Of course, daddy’s little cable girl isn’t quite ideal wife material yet. AT&T Broadband is chunky with debt ($13 billion at least), gets some of the lowest profit margins in the business, and her cable lines are a little on the immature side only 70 percent upgraded to carry Internet, phone and digital-TV services, as opposed to 94 percent at No. 2 AOL Time Warner (parent company of this writer).
But a girl with 13.7 million cable customers doesn’t hit the market every day, and so, with the full encouragement of the AT&T board which after rejecting Comcast’s $40 billion-plus-debt offer as an insulting lowball effectively put the division up for sale the suitors are swarming.
First there was AOL, the rich friend of Father’s (the two already share in the Time Warner Entertainment partnership) swooping in on the heels of the Comcast offer to discuss a glorious scenario in which AOL and AT&T form anything from a semi-monogamous dating arrangement to a full-blown marriage.
Now Disney is pricing diamond rings too, mulling a group effort with cable little-guys Cox Communications and Charter Communications to put it back in the front lines of the content-and-cable combination sweepstakes.
But does anyone really want to take this plunge? AOL, for one, is salivating over a combination (minority-owned for tax purposes but effectively controlled by the Dulles boys) that would create a cable behemoth with some 25 million subscribers, 3 million high-speed Internet-access customers, and a hell of a lot of train tracks for all that content (yours truly included). How big a behemoth? Comcast’s 8.5 million subs would be a very distant second.
Would the regulators go for it? Bush’s FCC is willing to listen to reasons why cable dominance could be good for bringing more customers into the world of broadband, an industry that desperately needs them, and AOL could certainly promise that. But the prospect of a far-and-away dominant cable company and one that already owns a hefty share of the all content under the sun could be daunting to any regulator worried about the possibility of monopolistic pricing in a deregulated industry. And the way the Bush trustbusters haven’t quite let go of the Microsoft case is not a good sign (unless it’s a sign of the power of AOL’s lobbyists).

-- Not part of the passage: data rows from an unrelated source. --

Task: estimate the HSE result for orthorhombic Ag$_2$GeSe$_2$Te (space group No. 44).
Answer: cell volume per atom 27.9 A^3/atom

Q: What does HSE give for tetragonal CaIrSn (space group No. 129) (+1.5% biaxial strain in the (001) plane)?
A: The cell volume per atom is 23.5 A^3/atom.

Task: estimate the r2SCAN-L result for orthorhombic Ag$_2$S$_2$SiTe$_2$Zn (space group No. 42).
Answer: cell volume per atom 25.4 A^3/atom

Task: estimate the r2SCAN+rVV10 result for rhombohedral C$_2$CdNiO$_6$ (space group No. 148) (+1% biaxial strain in the (0001) plane).
Answer: cell volume per atom 10.1 A^3/atom

Task: estimate the PET-MAD-S 1.6 (machine-learned potential) result for Sc2GaAlN4 (space group P4/mmm) (at 7.5 GPa).
Answer: cell volume per atom 9.9 A^3/atom

Task: estimate the mBEEF result for tetragonal Ta$_3$W$_2$ (space group No. 139).
Answer: cell volume per atom 16.4 A^3/atom

Task: estimate the r2SCAN+D3(BJ) result for rhombohedral CdS$_2$Te$_3$Zn$_4$ (space group No. 160).
Answer: cell volume per atom 25.6 A^3/atom

Q: What does PBEsol+D3 give for tetragonal Ba$_4$Se$_3$Te (space group No. 139)?
A: The cell volume per atom is 36.3 A^3/atom.

Q: What does MACE-MPA-0 (machine-learned potential) give for tetragonal Ca$_3$Ga$_2$O$_6$ (space group No. 139) (at 3 GPa)?
A: The cell volume per atom is 12.5 A^3/atom.

Q: What does HSE give for rhombohedral HfMg$_2$O$_6$Ti (space group No. 146)?
A: The cell volume per atom is 10.7 A^3/atom.

Q: What does MS1 give for orthorhombic Al$_2$Ga$_2$PSb$_3$ (space group No. 42)?
A: The cell volume per atom is 26.9 A^3/atom.

Q: What does LDA give for orthorhombic B$_2$Co$_2$Nb (space group No. 69)?
A: The cell volume per atom is 9.3 A^3/atom.

Q: What does PET-OMat-S (machine-learned potential) give for tetragonal Al$_2$CuSc (space group No. 123)?
A: The cell volume per atom is 16.4 A^3/atom.

Q: What does HSE give for tetragonal GeS$_2$ (space group No. 141)?
A: The cell volume per atom is 21.2 A^3/atom.
When GeS2 (I-42d) is measured, the volume is 22.88 Å³/atom (diffraction).

Task: estimate the LDA result for tetragonal NiSc$_2$Zn (space group No. 123).
Answer: cell volume per atom 15.9 A^3/atom

Task: estimate the AM05 result for monoclinic Al$_2$AsBiTe$_4$ (space group No. 10).
Answer: cell volume per atom 26.4 A^3/atom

DFT results

formula	case	theory	minimum Si-Mo internuclear distance [Å]	Bader charge on the silicon solute [e]	normal expansion relative to the clean grain boundary [Å]
Si at the symmetric Σ5 (210)[001] tilt GB in Mo (bcc)	sitting substitutionally on Mo positions, solute excess counted as 1.13 solute atoms per nm²	DFT (r2SCAN)	2.48	-0.65	-0.03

Crystal; Space group; System; experiment; Functional; Remark; Electron affinity (EA) [eV]
gamma-CuI(110) slab; F-43m, no. 216; 6.3 Å film; CuI (F-43m): electron affinity = 3 eV; r²SCAN; -; 3.80
GaAl2N3(11-20) slab; P3m1, no. 156; 6.2 Å film; -; HSE06@PBE; -; 3.22
CaZnF4; I41/a; (001) surface, 5.5 Å film; -; HSE06@PBE; -; 2.64
rhombohedral WS2; -; 2D form, 2 layers; -; DFT-LDA; doubtful; 4.12
MgGeP2(010) slab; Pna2_1, no. 33; 16.3 Å film; -; PBE+D3(BJ); -; 3.84
alpha-quartz GeO2(0001) slab; -; 9.5 Å film; -; PBE0@PBE; -; 4.03
SiSe2(110) slab; I-42d, no. 122; 8.5 Å film; -; GGA-PBE; -; 4.30
ScTaO4(100) slab; I-4m2, no. 119; 3.9 Å film; -; r²SCAN; -; 2.97
PbBr2; Cmce; sheet, 4 layers; -; LAK; -; 4.14
AgBi2S3Br; P21/m; (010) surface, 10.0 Å film; -; GGA-PBEsol; -; 4.19
r-BN; -; 2D form, 1 layer; BN (cubic, F-43m): electron affinity = -0.3 eV; r2SCAN+rVV10; -; 0.86
CdSiCS(11-20) slab; P3m1, no. 156; 6.7 Å film; -; GGA-PBEsol; -; 3.89
marcasite-type OsP2; Pnnm; (010) surface, 11.8 Å film; -; r²SCAN; -; 4.83
Si3GeSn2(100) slab; Imm2, no. 44; 8.2 Å film, hydrogen-capped; -; HSE; -; 3.31
theta-Al2O3(100) slab; -; 5.8 Å film; Al2O3 (phase not stated): electron affinity = 1.92 eV; DFT-LDA; -; 3.28
alpha-SnSe; Pnma, no. 62; 2D form, 1 layer; SnSe (orthorhombic (GeS-type, Pnma)): electron affinity = 4.03 eV ((100) face, photoemission plus optical absorption); DFT-LDA; doubtful: the k-points may have missed a band edge, or a crossing of bands; 3.68
zinc blende Si0.5Ge0.5(110) slab; F-43m, no. 216; 9.9 Å film, hydrogen-capped; -; optB86b-vdW; -; 3.56
PbCd4S5(010) slab; C2/m, no. 12; 5.8 Å film; -; PBE0@PBE; doubtful; 4.32
SnPt2Se6; C2/m; sheet, 1 layer; -; PBE+D3(BJ); -; 4.40
H2CdO2; -; sheet; -; TPSS; -; 1.90
BP; P-6m2, no. 187; 2D form, 1 layer; -; HSE06@PBE; -; 3.98
HCdOCl(11-20) slab; P6_3mc, no. 186; 9.1 Å film; -; r²SCAN; -; 3.78
AsSbSeTe2; R3m, no. 160; 2D form, 2 layers; -; PW91; doubtful; 4.13
HfSe2; -; 2D form; -; r²SCAN; -; 5.48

Nb4InTe4Se4 (F-43m), (001) surface, 5.5 Å film
functional: GGA-PBEsol
density of states N(E) averaged over approximately E_F ± 0.2 eV: 0.812 states/eV per atom

KCr3S5 (C2/m, No. 12), Cr-site Cd (site 1 of 4), 1-in-12 replacement
functional: r2SCAN+rVV10
remark: not the ground state
total spin moment per cell: 32 μ_B
maximum spin magnetic moment on a single atom: 3.101 μ_B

formula & space group & theory & Cr atomic magnetic moment μ(Cr) [μB] & Pt atomic magnetic moment μ(Pt) [μB] \\
\hline
CrPt2Cu & P4/mmm, No. 123 & r²SCAN & 3.17 & -0.04 \\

Calculated properties

monoclinic ordered Rb<sub>0.75</sub>Li<sub>0.25</sub>TlCl<sub>2</sub> [#12] | r2SCAN+rVV10 | nearest neighbours (Li–Cl) 2.77 Å | nearest neighbours (Tl–Cl) 3.14 Å | nearest neighbours (Rb–Cl) 3.17 Å
rhombohedral Li<sub>8</sub>LuO<sub>6</sub> [#148] | r2SCAN | nearest neighbours (Li–O) 1.87 Å | nearest neighbours (Lu–O) 2.18 Å
tetragonal Li<sub>2</sub>Nb<sub>2</sub>OsIrGa<sub>2</sub> [#115] | r2SCAN | nearest neighbours (Li–Ga) 2.64 Å | nearest neighbours (Os–Ga) 2.64 Å | nearest neighbours (Li–Nb) 2.65 Å | nearest neighbours (Nb–Ir) 2.66 Å
orthorhombic BaSi<sub>6</sub>N<sub>8</sub> [#44] | r2SCAN | nearest neighbours (Si–N) 1.67 Å | nearest neighbours (Ba–N) 2.79 Å
K5AmO5 [C2/m] | r2SCAN | nearest neighbours (Am–O) 2.08 Å | nearest neighbours (K–O) 2.58 Å
cubic FeCoRhZn [#216] | r2SCAN | nearest neighbours (Co–Zn) 2.53 Å | nearest neighbours (Fe–Co) 2.53 Å | nearest neighbours (Fe–Rh) 2.53 Å
V2Mo3Al [C2/m] | r2SCAN | nearest neighbours (V–Mo) 2.60 Å | nearest neighbours (Mo–Al) 2.67 Å
orthorhombic ordered MnAs<sub>0.5</sub>P<sub>0.5</sub> [#51] | r2SCAN | nearest neighbours (Mn–As) 2.53 Å | nearest neighbours (Mn–P) 2.53 Å
ZnCeCs2O4 [I-4, no. 82] | r2SCAN | nearest neighbours (Zn–O) 1.97 Å | nearest neighbours (Ce–O) 2.11 Å | nearest neighbours (Cs–O) 3.06 Å
orthorhombic Ca<sub>2</sub>Ru<sub>2</sub>Zn [#71] | r2SCAN | nearest neighbours (Ru–Ru) 2.36 Å | nearest neighbours (Ru–Zn) 2.59 Å | nearest neighbours (Ca–Zn) 3.05 Å
monoclinic AuInS<sub>2</sub> [#4] | r2SCAN+rVV10 | nearest neighbours (Au–S) 2.29 Å | nearest neighbours (In–S) 2.53 Å
C7H4CuN4O3 [P-1] | r2SCAN+rVV10 | nearest neighbours (O–H) 0.98 Å | nearest neighbours (C–N) 1.16 Å | nearest neighbours (C–O) 1.27 Å | nearest neighbours (C–C) 1.39 Å | nearest neighbours (Cu–N) 1.92 Å
monoclinic W<sub>2</sub>NiPt<sub>8</sub> [#12] | r2SCAN | nearest neighbours (Ni–Pt) 2.71 Å | nearest neighbours (Pt–Pt) 2.72 Å | nearest neighbours (W–Pt) 2.72 Å
monoclinic Fe<sub>4</sub>AlGe [#12] | r2SCAN | nearest neighbours (Fe–Fe) 2.46 Å | nearest neighbours (Fe–Ge) 2.52 Å | nearest neighbours (Fe–Al) 2.54 Å
monoclinic Na<sub>2</sub>PmErTe<sub>4</sub> [#10] | r2SCAN+rVV10 | nearest neighbours (Er–Te) 3.07 Å | nearest neighbours (Pm–Te) 3.14 Å | nearest neighbours (Na–Te) 3.18 Å
SrLaBi [I4/mmm] | r2SCAN+rVV10 | nearest neighbours (La–La) 3.43 Å | nearest neighbours (Sr–Bi) 3.45 Å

For Disney and its gang and Comcast, not to be counted out by any means the upside of a marriage is pretty much the same: all of Lord Armstrong’s lands and a big step up on the ladder to the content-and-technology, one-stop-shopping convergence heaven everybody swears is the future of broadband.
But wanting AT&T Broadband and actually paying the $70 billion Armstrong supposedly requires are two very different things and with regulators standing ready to give the deal a thorough going-over, the honeymoon could be over before it begins. And as the nation’s most eligible cable bachelors line up to pitch woo, one has to wonder who really thinks they can handle the purchase and who’s just there to make sure the other guys go home empty-handed.
Which means this flirting frenzy could die down without Armstrong ever getting the Comcast-topping offer he’s primping for but then again, he never wanted a son-in-law in the first place.